Wolverine: Exit Wounds
I’m a simple man when it comes to Wolverine comics. I’ll take any excuse to watch James Howlett get triggered into a berserker rage, slicing and dicing feral enemies followed by brooding over his convoluted past. Wolverine Exit Wounds caters exactly to that mind set. This one-off special provides three short Wolverine stories from returning Wolverine writers and artists such as Chris Claremont and Sam Keith. While they don’t exactly reinvent the wheel when it comes to Wolverine stories, they do provide the mindless bloody fun we seek in our Wolverine stories without forgetting to tap into the tragic and compassionate figure he is behind the claws.
The first story in our special is “Red In Tooth and Claw” by Larry Hama. Here we travel back to Wolverine’s time as mutant test subject “Weapon X” as facility scientists study the capacity for this dangerous mutant.
The plot was simple enough if a little thin, Weapon X scientists send Logan into the snowy wildness to see how he does against wolves and one coked up grizzly bear. Too bad for everyone, Logan’s frazzled brain hallucinates Sabertooth taunting him from when he had just killed Logan’s former flame Silver Fox on possibly the worst birthday ever.
After witnessing some good ol’Canadian berserker rage, the Weapon X scientists realize “Zoinks! Maybe just maybe this deadly mutant is more dangerous than we thought!” So yeah, it wasn’t exactly a story that hasn’t been done a dozen times in the past by other writers, including Hama.
The art was decent enough and I enjoyed all of the action scenes, especially that of Weapon X Wolverine decapitating that grizzly bear.
While the story doesn’t do anything new or ground breaking its a mild enough tale to provide a brief peak into a unique era in Logan’s colorful, screwed up life.
Next up in our Wolverine anthology special is “Aftermath” by legendary X-scribe Chris Claremont.
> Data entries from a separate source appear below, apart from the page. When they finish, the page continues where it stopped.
Computed values

Q: What does r2SCAN+rVV10 give for KBF4 (potassium tetrafluoroborate) (space group I4_1/a)?
A: The calculated E_g is 9.05 eV.

Q: What does r2SCAN+rVV10 give for Li3 Sb4 Y3 (space group I-43d)?
A: The mean atomic volume is 22.8 Å³ per atom.

Q: What does HSE06 give for RbBO2 (rubidium metaborate) (space group Cmc2_1)?
A: The calculated E_g is 5.75 eV.

Task: estimate the derived from G0W0 with the Bethe-Salpeter equation (from r2SCAN) result for Br1 H2 Mg1 P1 (space group I2_12_12_1).
Answer: calculated absolute deviation of the optical gap from 4.4 eV 0.25 eV

Q: What does r²SCAN give for Ag1 Pd2 Sn6 (space group Immm)?
A: The compression modulus is 79 GPa.

Q: What does PBE give for titanium silicon carbide MAX phase?
A: The formation energy is -0.84 eV/atom.

Q: What does r²SCAN give for Ta2CH2 (space group P-3m1)?
A: The shear modulus of elasticity is 100 GPa and the modulus of elasticity in tension is 262 GPa.

Q: What does r²SCAN give for K2PdCl4 (potassium tetrachloropalladate(II)) (space group P4/mmm)?
A: The magnetic moment is 0.00 Bohr magnetons per atom.

Task: estimate the r²SCAN result for Al4 La1 Mo2 (space group I4/mmm).
Answer: density 5.76 g cm⁻³, signed distance to the hull of all other phases (positive above) 90 meV atom⁻¹, atomisation energy per atom 4.55 eV/atom and DOS at E_F 0.55 per eV per atom

Q: What does HSE06 give for Cs1 Cu1 Se3 Zr1 (space group Cmcm)?
A: The formation energy is -1.32 eV/atom.

Q: What does PBE give for Co1 Fe5 P2 (space group C2)?
A: The maximum local magnetic moment is 2.26 μ_B, the magnetization is 1.38 T, the magnitude of the spin polarization at the Fermi level is 38 % and the ferromagnetic stabilization energy relative to the lowest competing magnetic order is 68 meV per magnetic atom.

Task: estimate the PBE result for LiHfPtAl (space group F-43m).
Answer: mean atomic volume 15.8 Å³ per atom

This was a story set in Japan shortly after Kitty Pryde had first joined the X-Men to be precise. Wolverine’s love/hate connection with Japan is just another piece of the character’s rich history (see Brian K Vaughn’s brilliant Wolverine:Logan) and it was nice seeing Yukio along for the story. It was fun reading Logan telling Kitty about how knowledge is power right before telling her to shut it when she got too annoying reminding us of what a grouchy and blunt mentor he is.
I found the premise of this story “Wolverine helps protect the owners of ramen shop he’s friends with from the thugs of a rival shop after the shop’s secret ramen recipe” to be a really simple and fun idea. Unfortunately Claremont couldn’t just leave it at that. No apparently, long ago Wolverine had a relationship with the ramen shop owner’s great great great great grandmother and the the woman and her child currently living in the shop are Logan’s descendants. Erm all right then?
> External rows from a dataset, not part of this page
First-principles data

Compound	Symmetry	Method	Minimum optical phonon frequency ω$_{min}$ at the Γ point (imaginary modes negative) [1/cm]
intermetallic Fe$_{2}$PtNi$_{5}$	No. 123	SevenNet-l3i5 (machine-learned potential)	88.12
SnO2	P3121	DFT (r2SCAN)	102.2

compound & space group & case & method & calculated band gap [eV] & measured \\
\hline
cubic Laves phase NaAu$_{2}$ & - & biaxial ε$_{∥}$ = -0.5%, (001) plane & DFT (PBEsol) & 0.00 & - \\
NaLaAsI & P4/mmm & - & DFT (PBEsol) & 0.22 & - \\
demicheleite-(Cl) (BiSCl) & - & - & HSE06@PBE & 2.41 & band gap 1.89 eV (experimental value quoted from Springer Materials) \\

Honestly, I found that last part to be a little contrived. Did the ramen shop have to be owned by the descendants of a secret family Logan never mentioned before? In all fairness this is the same Wolverine who once unknowingly killed a gang of assassins literally all comprised of illegitimate children he had fathered in his long life so I guess its not that contrived? As far as I know the family in the ramen shop don’t have any bearing on any other Wolverine story but maybe I need to do more research. Anyway it was a fun little story with a great setting and a reminder that Wolverine has the discipline to take the nonlethal approach even when it seems the easiest.
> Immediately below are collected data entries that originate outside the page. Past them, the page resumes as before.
DFT results

ZrSnS2Se2 [P-3m1] by DFT (LDA) (remark: doubtful: it includes the strain energy of another functional's geometry) -> ΔHf -0.9 eV atom⁻¹
RhCuAl2 [Pmmm], lattice fixed to that of AgCuAl2 by hybrid DFT (HSE06) -> density of electronic states g(E) within roughly 0.2 eV on either side of the Fermi level 0.263 states/eV per atom, ⟨vF⟩ 9.951 10⁵ m/s
Ti4Cr [I4/m] by HSE12s -> atomic volume 16 Å3/atom
In2Al2NSb3 [P3m1] by DFT (PBEsol) (remark: without LO-TO splitting) -> top zone-centre optical mode 506 cm⁻¹
BaSrBiInS5 [Cmc21] by DFT (PBEsol) -> ⟨ε∞⟩ 7.341, n_avg (long-wavelength limit, mean over directions) 2.709
MgSnPAs [I212121] by DFT (PBEsol) (remark: doubtful) -> ⟨ε∞⟩ 10.62, n_avg (long-wavelength limit, mean over directions) 3.259
In3AsS2Se4 [Cm] by DFT (LDA) (remark: doubtful: the gap is so narrow that the bands may be inverted) -> electron band mass 0.39 m_e
RhIr2 [P-3m1] by DFT (PBEsol) -> room-temperature resistivity 5 micro-ohm cm
HgCd2S2Se [Imm2] by DFT (r2SCAN) -> electron band mass 0.08 m_e
MgRh2PtB [P4/mmm] by TM -> density of electronic states g(E) within roughly 0.2 eV on either side of the Fermi level 0.714 states/eV per atom
BaSrLaHfO6 [Cm] by hybrid DFT (HSE06) (remark: doubtful: a missing or small moment may come from starting with too little spin, or none) -> calculated energy gap 0.0 eV
CrNi5 [Cmmm] by hybrid DFT (HSE06) -> density of electronic states g(E) within roughly 0.2 eV on either side of the Fermi level 0.319 states/eV per atom, spin polarisation in the vicinity of the Fermi level -37.37 %, maximum atom-resolved spin moment 3.309 Bohr magnetons
BeZnS2 [I-42d] by DFT (PBEsol) -> electron band mass 0.39 m_e
Pt3Zn [I4/mmm] by OFR2 -> density of electronic states g(E) within roughly 0.2 eV on either side of the Fermi level 1.143 states/eV per atom, ⟨vF⟩ 2.589 10⁵ m/s
MnAlSn [I4mm] by hybrid DFT (HSE06) -> calculated direct band gap 1.989 eV
rock-salt indium mononitride [Fm-3m] by GFN1-xTB (tight binding) -> atomic volume 14 Å3/atom; vs expt.: InN (P63mc): volume = 15.39 Å³/atom (diffraction)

Our third and final story in Exit Wounds is “Logan” by writer/artist Sam Keith of “The Maxx” fame. A Wolverine vs. Venom story in the outrageous style of Sam Keith? Oh hell yeah, now we’re talking. Here, there is barely any attempt at a story. Throw in a line about Wolverine being blackmailed to take out a rival drug cartel and thats all the set up you’re gonna get. Almost immediately Venom creeps out from a tree and starts trying to devour Wolverine. It’s a fight for his life, but that’s just another day for our favorite Canadian right?
Sam Keith’s exaggerated art style may not be for everyone but there aren’t any better characters to bring his distinct style to than the unique designs of Wolverine and Venom. The typically disproportionate aspects of the characters blended well with Keith’s art creating what was easily my favorite story out of the three even if it was possibly the briefest.
No, there is no explanation for why Venom is in the jungle with Wolverine or what happens to that drug cartel so maybe I’m giving the story a pass because I enjoyed the art so much. If I was to nitpick I’d point out that the final page of Logan crouched over Venom seemed all too like a drawing Keith did of The Maxx and just tweaked it to look like Wolverine. Still that doesn’t negate a short but memorable and visually pleasing fight between Logan and Venom.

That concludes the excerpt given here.